# TASK BRIEF
According to the text about Christian conservatives, on what night had the woman seen the couple visiting her on TV? Please answer in a few words.

# EXCERPTED PASSAGE
Christian Conservatives: Lips vs. Heart

It has been my experience that when discussing politics or conservative politicians, people frequently bring up the purportedly religious nature of the conservatives.

My wife and I were visiting a couple in our neighborhood, touring their house, and chatting about what was going on in our lives. The woman reminded us that she had seen us on TV at the SLC Democratic party on TV on election night 2004. We talked briefly about politics, and the woman asked “How can you not like President Bush? Just the other day he basically bore his testimony in his speech.”

In Relief Society a couple of years back, my wife rolled her eyes when, in a discussion on integrity, some sister raised her hand and cited Bush in a discussion on integrity. “I’m grateful we now have a president with integrity” she proclaimed. “He’s always talking about his faith.”

In a comment on my post about oil profits, one person here claimed Bush was “God-fearing.”

Are we that unfamiliar with the scriptures? Are we so unwilling to apply the concepts taught in the scriptures to real life?

Yes, the conservatives are experts at using the language of religion. Does that make them religious?

The Pharisees in the New Testament were also very conversant in the language of religious. They quoted the scriptures, and they knew the codes of their faith. They said all the right things technically. They gave offerings, prayed publicly, went to the Temple, and performed all the other external obligations of their faith.

But were they truly spiritual and in tune with the Gospel? According to the Bible, it seems not. Both John the Baptist (Matt 3:7) and Jesus (Matt 12:34) disparaged the Pharisees as a ” generation of Vipers.”

The key to truly understanding this comes from the Savior when, as the Religious Right frequently does, the Pharisees came to denounce Jesus’ disciples (and by connection, Jesus himself) for not adhering to their superficial and narrow interpretation of morality.

# RECORDS SUPPLIED
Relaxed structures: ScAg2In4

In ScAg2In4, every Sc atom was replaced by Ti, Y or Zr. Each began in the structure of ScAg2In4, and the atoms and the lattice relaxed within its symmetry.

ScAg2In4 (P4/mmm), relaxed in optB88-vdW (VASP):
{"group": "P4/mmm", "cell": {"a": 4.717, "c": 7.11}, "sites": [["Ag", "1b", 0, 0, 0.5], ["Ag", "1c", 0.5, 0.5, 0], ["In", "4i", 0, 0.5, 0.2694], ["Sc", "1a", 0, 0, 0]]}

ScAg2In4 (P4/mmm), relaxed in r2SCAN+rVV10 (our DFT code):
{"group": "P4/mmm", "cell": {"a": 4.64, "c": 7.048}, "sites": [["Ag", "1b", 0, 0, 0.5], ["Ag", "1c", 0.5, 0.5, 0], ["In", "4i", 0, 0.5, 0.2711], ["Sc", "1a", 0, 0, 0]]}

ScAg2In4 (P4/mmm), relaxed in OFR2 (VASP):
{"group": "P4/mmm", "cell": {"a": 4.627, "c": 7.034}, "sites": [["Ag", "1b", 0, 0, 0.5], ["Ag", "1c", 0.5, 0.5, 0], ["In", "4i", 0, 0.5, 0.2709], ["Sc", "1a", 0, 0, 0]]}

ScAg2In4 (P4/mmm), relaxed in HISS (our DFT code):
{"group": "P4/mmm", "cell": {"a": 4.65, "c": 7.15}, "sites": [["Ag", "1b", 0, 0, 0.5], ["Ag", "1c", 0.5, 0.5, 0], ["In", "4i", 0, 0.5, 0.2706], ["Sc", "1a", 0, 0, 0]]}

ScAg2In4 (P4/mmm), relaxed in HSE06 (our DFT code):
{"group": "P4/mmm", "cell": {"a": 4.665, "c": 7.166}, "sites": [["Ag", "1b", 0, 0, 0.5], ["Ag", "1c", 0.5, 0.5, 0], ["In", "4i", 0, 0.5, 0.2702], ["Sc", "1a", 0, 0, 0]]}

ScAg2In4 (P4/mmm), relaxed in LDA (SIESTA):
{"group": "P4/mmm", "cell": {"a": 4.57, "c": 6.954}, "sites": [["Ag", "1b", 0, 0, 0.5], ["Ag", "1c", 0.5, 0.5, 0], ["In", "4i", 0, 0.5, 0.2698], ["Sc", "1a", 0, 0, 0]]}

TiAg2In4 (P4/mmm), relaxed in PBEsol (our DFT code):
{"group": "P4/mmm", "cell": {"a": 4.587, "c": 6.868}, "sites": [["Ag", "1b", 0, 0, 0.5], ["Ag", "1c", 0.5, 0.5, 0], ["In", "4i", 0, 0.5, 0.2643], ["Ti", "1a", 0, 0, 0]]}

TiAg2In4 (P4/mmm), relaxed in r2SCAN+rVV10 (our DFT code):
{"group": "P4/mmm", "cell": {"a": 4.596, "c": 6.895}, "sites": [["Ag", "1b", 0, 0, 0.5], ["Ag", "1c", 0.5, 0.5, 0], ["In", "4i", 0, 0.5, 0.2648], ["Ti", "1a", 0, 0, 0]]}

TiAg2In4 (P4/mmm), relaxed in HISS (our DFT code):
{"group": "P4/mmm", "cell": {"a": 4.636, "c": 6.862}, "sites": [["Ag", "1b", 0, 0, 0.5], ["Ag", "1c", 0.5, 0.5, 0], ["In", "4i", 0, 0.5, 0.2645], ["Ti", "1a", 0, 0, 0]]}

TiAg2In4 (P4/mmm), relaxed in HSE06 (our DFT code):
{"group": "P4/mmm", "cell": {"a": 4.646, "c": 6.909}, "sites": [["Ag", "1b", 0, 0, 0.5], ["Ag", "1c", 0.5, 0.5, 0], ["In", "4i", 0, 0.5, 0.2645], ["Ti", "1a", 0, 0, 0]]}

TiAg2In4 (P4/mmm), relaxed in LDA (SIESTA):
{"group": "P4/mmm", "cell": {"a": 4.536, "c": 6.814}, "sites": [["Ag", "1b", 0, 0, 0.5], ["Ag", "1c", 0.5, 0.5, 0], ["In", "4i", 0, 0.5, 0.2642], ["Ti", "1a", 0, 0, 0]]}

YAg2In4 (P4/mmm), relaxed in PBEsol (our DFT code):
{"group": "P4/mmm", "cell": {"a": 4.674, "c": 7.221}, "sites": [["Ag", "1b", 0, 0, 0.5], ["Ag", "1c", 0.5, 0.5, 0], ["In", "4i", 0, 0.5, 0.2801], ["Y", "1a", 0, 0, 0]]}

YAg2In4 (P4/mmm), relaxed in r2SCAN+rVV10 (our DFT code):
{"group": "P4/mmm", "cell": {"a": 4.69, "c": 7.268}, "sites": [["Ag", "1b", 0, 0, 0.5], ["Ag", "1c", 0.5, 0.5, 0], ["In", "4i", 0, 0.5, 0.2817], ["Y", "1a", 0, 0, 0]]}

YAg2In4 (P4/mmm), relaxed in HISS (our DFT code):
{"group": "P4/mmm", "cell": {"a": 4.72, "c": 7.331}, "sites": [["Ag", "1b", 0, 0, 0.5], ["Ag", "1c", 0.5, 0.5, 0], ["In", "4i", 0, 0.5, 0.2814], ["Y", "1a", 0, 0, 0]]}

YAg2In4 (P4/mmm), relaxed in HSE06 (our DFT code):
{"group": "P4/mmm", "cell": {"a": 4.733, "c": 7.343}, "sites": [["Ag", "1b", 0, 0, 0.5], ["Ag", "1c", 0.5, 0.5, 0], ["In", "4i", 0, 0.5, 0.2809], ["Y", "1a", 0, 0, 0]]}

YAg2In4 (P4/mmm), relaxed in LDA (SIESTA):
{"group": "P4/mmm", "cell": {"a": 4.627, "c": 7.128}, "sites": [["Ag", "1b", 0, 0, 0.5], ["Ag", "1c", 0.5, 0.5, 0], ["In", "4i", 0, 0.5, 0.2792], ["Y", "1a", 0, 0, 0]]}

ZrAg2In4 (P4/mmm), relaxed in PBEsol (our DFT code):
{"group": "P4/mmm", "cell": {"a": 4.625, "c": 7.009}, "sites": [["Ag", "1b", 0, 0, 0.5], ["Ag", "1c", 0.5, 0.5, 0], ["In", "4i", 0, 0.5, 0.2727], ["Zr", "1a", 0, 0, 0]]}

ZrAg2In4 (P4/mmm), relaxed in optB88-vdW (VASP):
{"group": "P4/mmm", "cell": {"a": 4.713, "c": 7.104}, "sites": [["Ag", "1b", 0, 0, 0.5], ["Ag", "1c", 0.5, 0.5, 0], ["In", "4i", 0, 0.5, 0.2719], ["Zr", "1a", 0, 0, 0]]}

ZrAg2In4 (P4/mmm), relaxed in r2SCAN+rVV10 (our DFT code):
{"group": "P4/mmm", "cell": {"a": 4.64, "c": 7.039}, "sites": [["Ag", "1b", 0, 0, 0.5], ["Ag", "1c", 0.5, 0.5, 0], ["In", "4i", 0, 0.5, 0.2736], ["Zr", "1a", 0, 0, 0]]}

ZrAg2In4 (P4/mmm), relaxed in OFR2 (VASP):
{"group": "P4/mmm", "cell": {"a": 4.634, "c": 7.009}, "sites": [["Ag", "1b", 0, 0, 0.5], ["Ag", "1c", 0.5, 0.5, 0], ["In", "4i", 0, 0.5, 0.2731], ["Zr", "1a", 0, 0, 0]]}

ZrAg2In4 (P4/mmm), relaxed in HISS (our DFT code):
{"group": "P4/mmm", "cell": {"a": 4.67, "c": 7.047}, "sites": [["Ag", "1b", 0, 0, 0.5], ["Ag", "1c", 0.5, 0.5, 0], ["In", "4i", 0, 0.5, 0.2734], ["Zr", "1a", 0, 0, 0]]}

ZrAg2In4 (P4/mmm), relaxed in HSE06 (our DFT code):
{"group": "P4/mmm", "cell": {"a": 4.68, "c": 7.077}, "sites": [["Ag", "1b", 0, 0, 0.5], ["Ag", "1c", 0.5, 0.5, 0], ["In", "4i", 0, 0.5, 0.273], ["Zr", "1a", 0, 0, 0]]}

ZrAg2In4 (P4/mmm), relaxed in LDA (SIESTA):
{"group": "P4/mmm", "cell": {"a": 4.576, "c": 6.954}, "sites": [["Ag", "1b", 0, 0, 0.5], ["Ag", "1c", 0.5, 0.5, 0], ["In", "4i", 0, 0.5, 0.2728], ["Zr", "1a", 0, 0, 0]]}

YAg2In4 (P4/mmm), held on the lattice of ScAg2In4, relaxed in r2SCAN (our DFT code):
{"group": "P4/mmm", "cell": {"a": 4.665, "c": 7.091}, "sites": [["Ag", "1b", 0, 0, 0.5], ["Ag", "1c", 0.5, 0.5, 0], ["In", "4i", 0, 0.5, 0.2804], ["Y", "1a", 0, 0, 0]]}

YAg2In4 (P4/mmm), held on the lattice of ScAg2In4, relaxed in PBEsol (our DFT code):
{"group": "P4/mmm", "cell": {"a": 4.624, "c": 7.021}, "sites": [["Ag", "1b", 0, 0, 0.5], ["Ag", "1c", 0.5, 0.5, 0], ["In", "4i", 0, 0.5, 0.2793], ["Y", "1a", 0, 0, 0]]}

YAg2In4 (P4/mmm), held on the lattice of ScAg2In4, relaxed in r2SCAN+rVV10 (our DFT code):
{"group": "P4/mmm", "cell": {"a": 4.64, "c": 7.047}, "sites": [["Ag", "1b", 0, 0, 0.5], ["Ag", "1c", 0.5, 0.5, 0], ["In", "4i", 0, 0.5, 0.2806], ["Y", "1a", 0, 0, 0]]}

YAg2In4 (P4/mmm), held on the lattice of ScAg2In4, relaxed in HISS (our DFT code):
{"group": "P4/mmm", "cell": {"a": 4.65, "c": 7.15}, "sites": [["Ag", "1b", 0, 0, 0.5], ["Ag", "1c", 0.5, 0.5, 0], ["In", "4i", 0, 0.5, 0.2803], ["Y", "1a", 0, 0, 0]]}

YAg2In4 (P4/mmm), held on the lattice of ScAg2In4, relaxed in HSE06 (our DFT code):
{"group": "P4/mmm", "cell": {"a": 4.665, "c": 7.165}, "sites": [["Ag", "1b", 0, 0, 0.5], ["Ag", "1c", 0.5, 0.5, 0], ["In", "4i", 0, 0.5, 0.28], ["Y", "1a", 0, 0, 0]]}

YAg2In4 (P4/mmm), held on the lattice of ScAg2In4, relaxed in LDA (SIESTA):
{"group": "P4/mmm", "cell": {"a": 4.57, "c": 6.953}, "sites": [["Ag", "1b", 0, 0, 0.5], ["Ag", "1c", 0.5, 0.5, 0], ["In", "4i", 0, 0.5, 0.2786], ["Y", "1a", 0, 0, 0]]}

# EXERCISE RESULT
Election night 2004